The Prince’s School of Traditional Arts has been collaborating with Rose Hall Developments on a project to support and regenerate locals crafts in Jamaica, since 2009. Two parallel programmes, one for a group of potters in Kingston and the other for woodcarvers in Montego Bay, were established and tailored to the specific needs of each group.

The School has been running regular workshops with experienced teachers, who work sensitively with the skilled craftsmen, respecting their existing knowledge. The project aims to raise the standard of the craftsmen’s techniques while developing their discernment for design and an awareness of their own creative ability.

The woodcarvers at Rose Hall, Montego Bay are a tight-knit group who grew up there, climbing the old trees whose fallen or felled wood they work on. They now make beautiful, burnished bowls from mahogany, quickstick, lignum vitae and cedar, often with handmade chisels.

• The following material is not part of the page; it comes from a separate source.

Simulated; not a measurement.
{"formula": "LiFeSi2O6", "space_group": "P2_1/c", "property": "relaxed structure and formation energy", "method": {"name": "r²SCAN+U (U = 2.5 eV on Fe)", "program": "dft", "known_error": "On oxides and halides with a U in our tests, it missed measured formation enthalpies by 0.03 eV per atom and volumes by 1% on average. Its competing phases and elements may have used any of our builds. Put on one zero, their energies agreed within 0.13 meV per atom in nine of ten, but about one magnetic run in fifty ended in another state."}, "notes": ["A learned potential took the relaxation's first steps, and DFT finished it. No distortion of lower symmetry was looked for, except any that an order of spins or orbitals brings, so the crystal may be unstable against one.", "The hull is built from a list of measured and predicted phases of these elements, in the same method. Most of those were relaxed by a learned potential and then loosely by DFT, which in a few left the potential's cell as it was.", "The energies of the metals with a U, and of O₂, F₂ and Cl₂, each have a shift that is fitted to measured formation enthalpies.", "A label such as Si1 counts that element's sites, in the structure's order.", "The formation energy is relative to bcc Li, Fe's fitted energy, diamond Si and O₂'s fitted energy.", "In our tests on oxides, the gap in r²SCAN with a U missed measured ones by 0.5 eV on average, and was about as often too wide as too narrow.", "r²SCAN+U can choose the wrong magnetic order, or give one to a crystal that really has none."], "structure": {"cell": {"a": 9.27, "b": 8.715, "c": 5.267, "beta": 102.19}, "sites": [["Li", "4e", 0.249, 0.002, 0.0143], ["Fe", "4e", 0.2502, 0.6467, 0.016], ["Si", "4e", 0.0484, 0.1612, 0.2684], ["Si", "4e", 0.4508, 0.1617, 0.7029], ["O", "4e", 0.1087, 0.2336, 0.0245], ["O", "4e", 0.1167, 0.5081, 0.8016], ["O", "4e", 0.1321, 0.6666, 0.2975], ["O", "4e", 0.3682, 0.6647, 0.733], ["O", "4e", 0.3762, 0.5014, 0.2348], ["O", "4e", 0.3957, 0.2206, 0.4042]], "relaxed_in": "r²SCAN+U (U = 2.5 eV on Fe)", "before_relaxation": {"source": "a measured one from the Crystallography Open Database", "space_group": "P2_1/c", "cell": {"a": 9.26, "b": 8.664, "c": 5.265, "beta": 102.36}, "sites": [["Li", "4e", 0.2504, 0.009, 0.0137], ["Fe", "4e", 0.2502, 0.6479, 0.0149], ["Si", "4e", 0.0478, 0.161, 0.2702], ["Si", "4e", 0.4514, 0.1613, 0.7041], ["O", "4e", 0.1085, 0.2333, 0.0264], ["O", "4e", 0.116, 0.5086, 0.8037], ["O", "4e", 0.1327, 0.6673, 0.2963], ["O", "4e", 0.3674, 0.6653, 0.7323], ["O", "4e", 0.3785, 0.5032, 0.2322], ["O", "4e", 0.395, 0.2232, 0.407]]}}, "values": {"formation_energy_eV_per_atom": -2.678, "energy_above_hull_meV_per_atom": 0, "band_gap_eV": 2.95, "gap_is_direct": false, "least_direct_gap_eV": 2.99, "density_g_per_cm3": 3.43, "volume_Å3_per_atom": 10.4, "magnetic_order": "antiferromagnetic", "kind_of_order_is_decided_in_this_method": true, "net_moment_μB_per_formula_unit": 0.0, "dimensions_of_bonding": 3, "is_polar": false, "nearest_neighbours_Å": {"Si–O": 1.6, "Fe–O": 1.92, "Li–O": 2.03}, "neighbours": {"Li": "5 O (4 at 2.03 to 2.14 and 1 at 2.41 Å)", "Fe": "6 O at 1.92 to 2.16 Å [FeO₆ octahedron, uneven bonds, angles 81 to 100°]", "Si1 and Si2": "4 O at 1.60 to 1.64 Å [SiO₄ tetrahedron, angles 104 to 116°]", "O1": "2 Si at 1.63 Å (139° apart) and 1 Li at 2.41 Å", "O2 and O5": "1 Si at 1.60 Å, 1 Fe at 1.92 to 1.93 Å and 1 Li at 2.07 to 2.14 Å", "O3 and O4": "1 Si at 1.64 Å, 2 Fe at 2.03 to 2.16 Å and 1 Li at 2.03 Å", "O6": "2 Si at 1.63 Å (138° apart)"}, "shortest_distances_of_other_pairs_Å": {"Li–Si": 2.87, "Li–Fe": 2.93, "Si–Si": 3.05, "Fe–Fe": 3.19, "Fe–Si": 3.21}, "lowest_mixture_of_other_formulas": [{"formula": "SiO2", "space_group": "P3_221", "share_of_atoms": 0.36, "formation_energy_eV_per_atom": -3.12, "structure_is_from": "the Materials Project"}, {"formula": "Li2Si2O5", "space_group": "Ccc2", "share_of_atoms": 0.36, "formation_energy_eV_per_atom": -2.916, "structure_is_from": "the Materials Project"}, {"formula": "LiFe5O8", "space_group": "P4_332", "share_of_atoms": 0.28, "formation_energy_eV_per_atom": -1.789, "structure_is_from": "the Materials Project"}], "energy_above_that_mixture_meV_per_atom": -5}, "measured": ["Measured at 100 K: a = 9.260 Å, b = 8.664 Å, c = 5.265 Å and β = 102.36° (Redhammer et al., Physics and Chemistry of Minerals, 2001; COD 9006969). The relaxed volume is 0.8% larger. In the measured cell, the relaxed fractional coordinates put every atom within 0.07 Å of its measured place.", "The measured magnetic order is antiferromagnetic, in a commensurate pattern, by muon-spin relaxation and heat capacity, on small single crystals, at low temperature (Baker et al., arXiv:1002.1635, 2010).", "The measured Néel temperature is 18.5 K, by muon-spin relaxation, on small single crystals (Baker et al., arXiv:1002.1635, 2010).", "A real order can be non-collinear, or repeat over a longer distance than any of the few arrangements that are calculated.", "Measured: volume 10.35 Å³/atom (200 K, diffraction).", "Measured: volume 10.32 Å³/atom (100 K, diffraction)."], "notes_on_the_results": {"notes": ["Through its 5 O, Li shares edges with 3 Fe and 1 Si, and corners with 4 Si. Through its 6 O, Fe shares edges with 3 Li and 2 Fe, and corners with 6 Si. Through its 4 O, Si1 shares an edge with 1 Li, and corners with 2 Li, 3 Fe and 2 Si (Si–O–Si 139°). Through its 4 O, Si2 shares corners with 2 Li, 3 Fe and 2 Si (Si–O–Si 138°).", "Another structure of this formula, a measured one (COD 9006971) in space group C2/c, lies 1 meV per atom above the crystal, which counts as a tie, and has nearly the same volume.", "The relaxed crystal is itself among the listed phases, one from the Materials Project, and the Materials Project or the COD lists a sample in its space group.", "Occupations of the d shells' natural orbitals, out of 1 for each spin, with U = 2.5 eV on Fe: Fe, majority 1.00 × 3, 0.99 × 2 and minority 0.24, 0.23, 0.09 × 2, 0.07.", "The band gap is indirect, from a point near k = (0.19, 0.5, −0.2) to a point near k = (0.3, 0.5, −0.43). At their nearest, the two edges' k-points lie 0.28 Å⁻¹ apart. The least direct gap lies at the zone-boundary point k = (0, 0.5, 0). Here k is in the reciprocal axes of the conventional cell."]}, "run_times": {"relaxation_and_ground_state": ["The learned potential PET-OMat, first guess at the structure, which DFT may not use (40 atoms): 18 s on 4 vCPUs (AMD EPYC).", "r²SCAN+U single point, 19 runs (spin-polarised): from 10 s (40 atoms, 24 k-points, light settings) to 78 s (40 atoms, 96 k-points) on 16 vCPUs (AMD EPYC), summing to 6.6 min.", "r²SCAN+U single point (40 atoms, 24 k-points, light settings): 36 s on 4 vCPUs (AMD EPYC).", "r²SCAN+U relaxation (40 atoms, 24 k-points, spin-polarised, 6 steps): 25 s on 16 vCPUs (AMD EPYC).", "r²SCAN+U single point with band energies, 3 runs (40 atoms, 96 k-points, spin-polarised): from 68 s (bands at 10 k-points) to 97 s (bands at 44 k-points) on 16 vCPUs (AMD EPYC), summing to 4.2 min.", "Together these used 3.0 vCPU-hours."]}}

Potters in Rose Town, Kingston make decorated, smoke-fired pots. They have overcome all sorts of challenges facing a community decimated by gang warfare and poverty. Through the process of making these pots from their local clay, building their own kiln and restoring a derelict building to house their workshop, they have become role models in their community, showing the way forward for a better life.

Bowls and pots have been commissioned for corporate and private gifts and are also sold in various shops in Jamaica. These craft groups are literally turning the soil and the roots of their land into enduring, beautiful objects.